A friend of mine has been using the Bellabeat necklace tracker and she says it really made a difference for her, apart from being a really beautifully designed accesory. I’ve been thinking of getting one myself but have hesitated so far (the price doenst help). Maybe I will try with an app first, dont know if it works the same way or if its as accurate.

Just checked out the Nokia Sleep website and it has a Sleep Coach, was that useful for u? Would love an update on your process.

Mike 6 years ago

Love to see that Nokia is taking a step forward! Great brand, great products… I sure miss my Nokia phone! Hard as a brick… One thing you can be certain about your Nokia Sleep is that its probs indestructible.

fernando 6 years ago

Mike – I hope so!

fernando 6 years ago

Maria – thank you. The progress is fascinating. I will write a follow up soon.

fernando 6 years ago

Dane – thank you for all the detail. It’s good to compare. I’m noticing that the nights I get the recommended amount of REM sleep I seem to more productive and focussed the following day. Insomnia must be tough to deal with. I always find having a dark, cool room helps me sleep and there seems to be a lot of research to back that up. Also, getting away from screens and bright rooms at least a few hours before bed time helps.

Babra 6 years ago

Although I haven’t started tracking my sleep, I track my steps and check on productivity during the day. I have seen an improvement in fitness and productivity. I now have a routine that helps to keep things in check. Having the facts does truly help. I am trying to create a balance to avoid being obsessed with the readings on the tracker.
The next step is to track my sleep, I am quite sure what I think is not necessarily the reality…

fernando 6 years ago

Babra – yes, there’s a saying, we measure what matters to us.

fernando 6 years ago

Jack – this is a very good point. We can resist and rebel against things we track and measure. On Gretchen Rubin’s four tendencies test I score quite highly on the “Rebel” tendency and I certainly don’t like being told what to do or how to fit into somebody else’s idea of what I should be.

So, I tend to look at anything I track as a tool in my own rebellion, rather than some kind of social norm being forced upon me.
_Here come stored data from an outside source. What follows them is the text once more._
{"formula": "C12H14N10O", "sg": "#2", "xc": "r²SCAN+rVV10", "electrons per atom (filled shells, N 2p)": 3.9, "band centre from the valence band top (filled shells, N 2p) [eV]": -4.05}
{"formula": "Nb2PdSi2", "sg": "C2/m", "xc": "DFT (r2SCAN)", "elastic constant (C44) [GPa]": 119, "elastic constant (C55) [GPa]": 90.4, "elastic constant (C66) [GPa]": 104, "elastic constant (C15) [GPa]": 28.0, "elastic constant (C25) [GPa]": -2.9, "elastic constant (C35) [GPa]": -3.2}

Computed values

formula & space group & case & method & remark & result & lab value \\
\hline
Co$_3$MnPt$_3$Re$_2$V$_3$ & P$\bar{1}$ & - & PBEsol & doubtful: it relaxed to a cell whose proportions differ from the given one's by over 8% & density of states within about 0.4 eV of the Fermi level 0.820 states/eV per atom; spin polarisation near the Fermi level 2.21 %; shear modulus (Hill average) 157.7 GPa; Young's modulus (Hill average) 395.6 GPa; highest zone-centre vibration of the computed cell 286.3 cm⁻¹; largest spin moment on one atom 2.347 μB & - \\
Co$_7$Cu$_3$ & P3m1 & Ni$_{Co}$ (site 7 of 7), 14.3% Ni & HSE06 & doubtful: the cell isn't fully relaxed & density of states within about 0.4 eV of the Fermi level 0.377 states/eV per atom; spin polarisation near the Fermi level -39.31 %; net spin moment of the cell 12.36 μB; largest spin moment on one atom 2.130 μB & - \\
SrMg2Ag9 & C2/m & - & r²SCAN+D3(BJ) & - & density of states within about 0.4 eV of the Fermi level 0.311 states/eV per atom & - \\
TaIr2Cu & I4/mmm & Pd substituting for Ir, 1 in 16 & BLYP & - & density of states within about 0.4 eV of the Fermi level 0.515 states/eV per atom & - \\
C$_3$Cu$_2$S$_3$ & P$\bar{1}$ & Si$_{C}$ (site 3 of 3), 16.7% Si & LDA & - & density of states within about 0.4 eV of the Fermi level 0.258 states/eV per atom & - \\
C$_4$NbSi$_2$W & P3m1 & - & r²SCAN+D3(BJ)-ATM & - & density of states within about 0.4 eV of the Fermi level 0.336 states/eV per atom & - \\
O$_3$TiY & R3c & - & r2SCAN & - & density of states within about 0.4 eV of the Fermi level 0.286 states/eV per atom; spin polarisation near the Fermi level 97.77 %; highest zone-centre vibration of the computed cell 539.2 cm⁻¹; largest spin moment on one atom 0.707 μB; energy of mixing from Ti2O3 and Y2O3 in the R-3c structure 17.38 meV/atom & O3TiY (Pnma): ordered moment 0.753 μB (for Ti, 2 K, neutron powder diffraction) \\
BiTi$_6$Zn & Pm$\bar{3}$ & Mg$_{Bi}$, 1 in 4 & HSE06 & doubtful: the average over energy may be far from the value at the Fermi level itself, and can even change the other way & density of states within about 0.4 eV of the Fermi level 0.977 states/eV per atom & - \\
Pt3Cu2Al10 & C2/m & neutral Al-on-Pt antisite (site 1 of 2), 45-atom cell & r2SCAN & - & density of states within about 0.4 eV of the Fermi level 0.319 states/eV per atom & - \\
Fe$_2$O$_9$SnSr$_3$ & P$\bar{3}$ & neutral V$_{Sr}$ (site 2 of 2), 45-atom cell & r2SCAN & - & density of states within about 0.4 eV of the Fermi level 0.187 states/eV per atom; net spin moment of the cell 22.01 μB; largest spin moment on one atom 3.505 μB & - \\
Co$_2$HfNiSi$_5$ & P3m1 & Ge$_{Si}$ (site 5 of 5), 1 in 20 & rev-vdW-DF2 & - & density of states within about 0.4 eV of the Fermi level 0.382 states/eV per atom & - \\
Ag$_2$CaIn$_5$ & Immm & Zn$_{Ag}$, 1 in 6 & HSE06 & - & density of states within about 0.4 eV of the Fermi level 0.273 states/eV per atom & - \\
Cu$_2$InNi & P4/mmm & - & r2SCAN & - & density of states within about 0.4 eV of the Fermi level 0.432 states/eV per atom & - \\
RuV$_{11}$ & C2/m & Fe$_{V}$ (site 3 of 5), 1 in 22 & PBEsol & - & density of states within about 0.4 eV of the Fermi level 1.175 states/eV per atom & - \\
Sb$_3$Sc$_{10}$Sn$_3$ & P31m & In$_{Sb}$, 1 in 9 & r2SCAN & - & density of states within about 0.4 eV of the Fermi level 0.744 states/eV per atom & - \\
6R-S$_2$Ta & R3m & - & r²SCAN-L & - & density of states within about 0.4 eV of the Fermi level 0.535 states/eV per atom & - \\
Mg2YCu9 & C2/m & neutral Mg vacancy, 36-atom cell & r2SCAN & - & density of states within about 0.4 eV of the Fermi level 0.406 states/eV per atom & - \\
Al$_8$Co$_3$MnNi$_4$ & I4/mmm & - & PBEsol & - & density of states within about 0.4 eV of the Fermi level 0.528 states/eV per atom; spin polarisation near the Fermi level 3.56 %; largest spin moment on one atom 0.301 μB; energy of mixing from MnNiAl2 and CoNiAl2 in the P4/mmm structure 1.596 meV/atom; shear modulus (Hill average) 99.28 GPa; Young's modulus (Hill average) 251.7 GPa & - \\
Ti3IrPdIn3 & P-6 & - & vdW-DF2 & - & density of states within about 0.4 eV of the Fermi level 0.804 states/eV per atom & - \\
C$_2$N$_4$Nb$_3$Ti$_3$ & Pm & neutral V$_{N}$ (next to 5 Nb and 1 Ti), 24-atom cell & BEEF-vdW & - & density of states within about 0.4 eV of the Fermi level 0.401 states/eV per atom & - \\
AuLaNi$_4$ & P$\bar{6}$m2 & neutral V$_{La}$, 36-atom cell & BEEF-vdW & doubtful: the average over energy may be far from the value at the Fermi level itself, and can even change the other way & density of states within about 0.4 eV of the Fermi level 1.067 states/eV per atom & - \\
Hf2TaIr & P4/mmm & - & PBEsol & - & density of states within about 0.4 eV of the Fermi level 0.842 states/eV per atom & - \\
RhNi2Zn3 & P4/mmm & - & WC & - & density of states within about 0.4 eV of the Fermi level 0.418 states/eV per atom & - \\
Ca5Ir2Bi & Fmmm & neutral Ir vacancy, 32-atom cell & LDA & - & density of states within about 0.4 eV of the Fermi level 0.463 states/eV per atom & - \\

And, I think framing it as controlling is maybe part of the problem as well. I can’t really control my weight or my sleep. Some nights will be bad and some weeks my weight will fluctuate. But, I can track those changes and ask what, if anything I can do to improve them. Often the important choices aren’t even ones I make in bed or at the dining table.

fernando 6 years ago

The app does suggest about 20% of the sleep time should be REM and also grades the quality of the overall sleep based on time to fall asleep and interruptions during the night. It’s giving me a lot of food for thought.

Jack 6 years ago

Your view on it is very interesting, funny they have a “rebel” tendency, but yeah I find it very interesting the way you use your own rebellion to improve those habits. Im just talking from the simple action of trying to excercise more or trying to sleep earlier only to lie down on the bed unable to close your eyes and shut down ur brain because “if I go to sleep now Ill have 6.34 hours of sleep” and that has never worked for me, personally. But you are right that the key to the puzzle is more about that rebellion itself and the fluctuations and choices we made during those fluctuations that we were unable to track ourselves rather than what we think we did to generate that unwanted fluctuation.